Hitting the High Notes: Subset Selection for Maximizing Expected Order Statistics

Alex Psomas
Aviad Rubinstein
Advances in Neural Information Processing Systems (2020)
Google Scholar

Abstract

We consider the fundamental problem of selecting k out of n random variables
in a way that the expected highest or second-highest value is maximized. This
question captures several applications where we have uncertainty about the quality
of candidates (e.g. auction bids, search results) and have the capacity to explore
only a small subset due to an exogenous constraint. For example, consider a second
price auction where system constraints (e.g., costly retrieval or model computation)
allow the participation of only k out of n bidders, and the goal is to optimize the
expected efficiency (highest bid) or expected revenue (second highest bid).

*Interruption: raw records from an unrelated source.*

Computed values

Crystal, Space group, Method, Result
potassium iron neptunium oxide K2FeNp3O12, P-1, r2SCAN+U, "electrons per atom (filled shells, K 3p) 6.0; band centre from the valence band top (filled shells, K 3p) -12.39 eV; electrons per atom (filled shells, Fe 3d) 5.5; band centre from the valence band top (filled shells, Fe 3d) -5.79 eV; electrons per atom (filled shells, Np 6d) 1.6; band centre from the valence band top (filled shells, Np 6d) -3.35 eV"
U-Cu-Au compound UCu4Au, F-43m, r²SCAN, "electrons per atom (filled shells, Au 5d) 9.5; band centre from the Fermi level (filled shells, Au 5d) -4.96 eV"
Sr-Co-Sn compound Sr3Co2Sn7, Cmmm, r²SCAN, "electrons per atom (filled shells, Co 3d) 8.0; band centre from the Fermi level (filled shells, Co 3d) -1.71 eV; electrons per atom (filled shells, Sn 5s) 1.6; band centre from the Fermi level (filled shells, Sn 5s) -7.28 eV; electrons per atom (filled shells, Sn 5p) 3.0; band centre from the Fermi level (filled shells, Sn 5p) -2.53 eV"
La-Ir-Au-Al compound La2IrAu3Al4, P-4m2, r²SCAN, "electrons per atom (filled shells, La 5d) 2.2; band centre from the Fermi level (filled shells, La 5d) -2.46 eV; electrons per atom (filled shells, La 4f) 0.2; band centre from the Fermi level (filled shells, La 4f) -1.98 eV; electrons per atom (filled shells, Ir 5d) 8.2; band centre from the Fermi level (filled shells, Ir 5d) -2.63 eV"
copper manganese gallium selenide Cu2MnGaSe4, I-4, r²SCAN, "electrons per atom (filled shells, Cu 3d) 9.7; band centre from the Fermi level (filled shells, Cu 3d) -2.05 eV; electrons per atom (filled shells, Mn 3d) 5.3; band centre from the Fermi level (filled shells, Mn 3d) -3.08 eV; electrons per atom (filled shells, Ga 4s) 1.1; band centre from the Fermi level (filled shells, Ga 4s) -7.72 eV"
cesium mercury bismuth hydride Cs2HgBiH, P21/m, r2SCAN+rVV10, "electrons per atom (filled shells, Cs 5p) 6.0; band centre from the valence band top (filled shells, Cs 5p) -9.46 eV; electrons per atom (filled shells, Hg 5d) 9.9; band centre from the valence band top (filled shells, Hg 5d) -7.09 eV; electrons per atom (filled shells, Bi 6s) 1.9; band centre from the valence band top (filled shells, Bi 6s) -9.93 eV"
strontium copper uranium sulfide Sr2CuUS5, Cmc21, r²SCAN, "electrons per atom (filled shells, Cu 3d) 9.7; band centre from the valence band top (filled shells, Cu 3d) -2.07 eV; electrons per atom (filled shells, U 6d) 2.7; electrons per atom (filled shells, U 5f) 2.8; band centre from the valence band top (filled shells, U 5f) -1.53 eV; electrons per atom (filled shells, S 3p) 4.8"
palladium aluminum antimonide Pd8Al2Sb, Imm2, r²SCAN, "electrons per atom (filled shells, Pd 4d) 9.4; band centre from the Fermi level (filled shells, Pd 4d) -2.96 eV; electrons per atom (filled shells, Al 3p) 2.0; band centre from the Fermi level (filled shells, Al 3p) -3.62 eV; electrons per atom (filled shells, Sb 5s) 1.5; band centre from the Fermi level (filled shells, Sb 5s) -10.41 eV"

First-principles data

Crystal & Space group & System & Theory & Remark & E_bind for (C_Si–S_O)²⁻ formed from C_Si²⁻ + S_O⁰ (energy cost of separating the pair) [eV] \\
\hline
alpha-quartz silicon(IV) oxide & #154 & nearest-neighbor C_Si–S_O pair & DFT (r2SCAN) & C_Si–S_O(-2) can rearrange into a lower defect; some electrons of C_Si–S_O(-2) may be the host's own; C_Si–S_O can rearrange into a lower defect; the host may rearrange around C_Si–S_O(-2); some electrons of C_Si(-2) may be the host's own; the host may rearrange around C_Si(-2) & 1.64 \\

Calculated properties

A two-dimensional (2D) nanosheet of tantalum disulphide (TaS<sub>2</sub>) was studied in PBEsol (remark: without LO-TO splitting), where its top optical phonon equals 375 cm⁻¹.
SnSiO4 (P-421m) was studied in PBE (remark: without LO-TO splitting), where its top optical phonon equals 816 cm⁻¹.
Within SevenNet-0 (machine-learned potential), Ba2AuGaO4 (P4/mmm) (remark: without LO-TO splitting) is found to have a top optical phonon of 358 cm⁻¹.
Within revPBE, TaTiN2 (P4/mmm) (+0.8% biaxial strain in the (001) plane) (remark: without LO-TO splitting) is found to have a top optical phonon of 513 cm⁻¹.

When La4Au6CuAgAl8 (I-42m) is calculated with r2SCAN meta-GGA, the computed band gap is 0.00 eV.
Computed values

formula & symmetry & case & method & remark & E$_b$ (Marcus), hole capture, q = -1 [eV] \\
\hline
monoclinic HfO$_2$ & No. 14 & $\mathrm{Ca_{Hf}}$ center, net spin moment: 0 μB for charge 0, 1 μB for charge -1, metastable defect configuration for charge -1 & HISS & one charge is never the lowest (negative U); the carrier changes its orbital on the way; one vibration describes it poorly; the host also self-traps holes; from an extrapolated curve; such barriers missed their lab check, and real ones can be far lower & 0.23 \\
quartz (SiO$_2$) & No. 154 & $\mathrm{Sc_{Si}}$ center, total magnetization (μB): 1 for q = 0, 0 for q = -1 & HISS & the carrier changes its orbital on the way; such barriers missed their lab check, and real ones can be far lower & 0.05 \\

DFT results

| compound | symmetry | case | functional | remark | O 1s XPS chemical shift vs. the equivalent site in the defect-free crystal [eV] | O 1s core-level binding energy shift relative to the average over O sites in the perfect crystal [eV] |
|---|---|---|---|---|---|---|
| IGZO | P2/m | W replacing In, Ga and Zn ordered in rows, charge +3, on the In site with 6 O at 2.15 to 2.21 Å, atom: O with 1 W at 1.87 Å, 1 Zn at 2.15 Å and 2 In at 2.30 to 2.48 Å, 1.9 Å from the defect | PBEsol ΔSCF on r²SCAN geometries | such values missed their lab check | 1.46 | 1.22 |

First-principles data

compound & symmetry & theory & volume per atom [Å^3/atom] \\
\hline
Cd3Hg2S5 & R3m & Stillinger-Weber (force field) & 25 \\
Al$_2$B$_2$P$_3$As & P3m1 & HSE06 hybrid DFT & 16 \\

Computed values

compound	space group	theory	result
triclinic PdAg2SrCl6	P1, no. 1	r2SCAN+rVV10	minimum palladium–chlorine bond distance d_min 2.30 Å; minimum silver–chlorine bond distance d_min 2.57 Å; minimum strontium–chlorine bond distance d_min 2.90 Å
RaLuAgS3	C2/m	r²SCAN	minimum silver–sulfur bond distance d_min 2.60 Å; minimum lutetium–sulfur bond distance d_min 2.71 Å; minimum radium–sulfur bond distance d_min 3.11 Å
orthorhombic RuTiB	Pbam, no. 55	r²SCAN	B–B nearest-neighbor distance 1.82 Å; minimum ruthenium–boron bond distance d_min 2.20 Å; minimum titanium–boron bond distance d_min 2.32 Å
tetragonal Zn3Au4Ag	I4/mmm, no. 139	r²SCAN	minimum gold–zinc bond distance d_min 2.70 Å; minimum silver–gold bond distance d_min 2.85 Å
monoclinic Sc6C2O2N	C2/m, no. 12	r²SCAN	minimum scandium–nitrogen bond distance d_min 2.17 Å; minimum scandium–carbon bond distance d_min 2.21 Å; minimum scandium–oxygen bond distance d_min 2.29 Å
LaSc2Pt2	I4/mmm	r²SCAN	minimum scandium–platinum bond distance d_min 2.70 Å; minimum lanthanum–platinum bond distance d_min 3.42 Å
Y2Ni3CuGa4	P-4m2	r²SCAN	minimum nickel–gallium bond distance d_min 2.33 Å; minimum copper–gallium bond distance d_min 2.40 Å; minimum yttrium–nickel bond distance d_min 3.11 Å
RbSnH	P21/m	r2SCAN+rVV10	minimum tin–hydrogen bond distance d_min 1.81 Å; minimum rubidium–hydrogen bond distance d_min 2.80 Å
monoclinic C10H8Cl2N8Zn	Cc, no. 9	r2SCAN+rVV10	minimum nitrogen–hydrogen bond distance d_min 1.06 Å; minimum carbon–hydrogen bond distance d_min 1.08 Å; minimum carbon–nitrogen bond distance d_min 1.33 Å; minimum zinc–nitrogen bond distance d_min 2.02 Å; minimum zinc–chlorine bond distance d_min 2.22 Å
Na3ZnF6	P21/c	r²SCAN	minimum zinc–fluorine bond distance d_min 1.86 Å; minimum sodium–fluorine bond distance d_min 2.22 Å
CaPt4Sn	F-43m	r²SCAN	Pt–Pt nearest-neighbor distance 2.69 Å; minimum platinum–tin bond distance d_min 3.15 Å; minimum calcium–platinum bond distance d_min 3.16 Å
monoclinic Y6AsTe3Se2	C2/m, no. 12	r2SCAN+rVV10	minimum yttrium–arsenic bond distance d_min 2.81 Å; minimum yttrium–selenium bond distance d_min 2.86 Å; minimum yttrium–tellurium bond distance d_min 3.11 Å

Computed values

Within PBE0@PBE, KI (space group Fm-3m) is found to have a calculated band gap of 5.73 eV. Experiment gives it a band gap of 6.3 eV (direct).
rock-salt BaTe (space group Fm$\bar{3}$m, No. 225) was studied in GW (G₀W₀@PBE), where its calculated band gap equals 2.54 eV.
B2 RhAl (space group Pm$\bar{3}$m, No. 221) was studied in rev-vdW-DF2, where its calculated band gap equals 0.00 eV.
ZnTe was studied in r2SCAN+rVV10, where its calculated band gap equals 1.89 eV. Measurements on ZnTe (F-43m) find a band gap of 2.25 eV (zinc blende).
Within r2SCAN0, BeZnS2 (space group P-4m2) (+1% uniaxial strain along [100], other dimensions held) is found to have a calculated band gap of 5.03 eV.
wurtzite BP (space group P63mc) (-3.6% biaxial strain in the (11-20) plane) was studied in PBE (remark: doubtful: the gap is so narrow that the bands may be crossed or inverted), where its calculated band gap equals 0.11 eV. In the lab, unstrained BP (F-43m) shows a band gap of 2.0 eV (298 K).
Within optB88-vdW, ordered In$_{0.5}$Ga$_{0.5}$N (space group R$\bar{3}$m, No. 166) (uniaxial strain ∥ [0001]: +3%, transverse dimensions constant) is found to have a calculated band gap of 0.21 eV. As measured, In0.5Ga0.5N (alloy, wurtzite, P63mc) has a band gap of 1.75 eV (film, 295 K, optical absorption).
Within HSE06, Al4SbP3 (space group P-43m) is found to have a calculated band gap of 1.18 eV.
When an As(Ge) center (site 2 of 2) in monoclinic IrPd3Ge2Si2 (space group Pm, no. 6) (12.5% As doping) is calculated with GGA-PBEsol, the electronic density of states near the Fermi level (within about 0.4 eV) is 0.267 states/eV per atom.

First-principles data

[r²SCAN+rVV10] FeAg24P7Te32 in P1 (remark: the magnetic order is undecided): net magnetization = 0.05 μ_B/atom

We study the case where we are given an explicit description of each random
variable. We give a PTAS for the problem of maximizing the expected highest value.
For the second-highest value, we prove a hardness result: assuming the Planted
Clique Hypothesis, there is no constant factor approximation algorithm that runs
in polynomial time. Surprisingly, under the assumption that each random variable
has monotone hazard rate (MHR), a simple score-based algorithm, namely picking
the k random variables with the largest 1/\sqrt{k} top quantile value, is a constant
approximation to the expected highest and second highest value, simultaneously.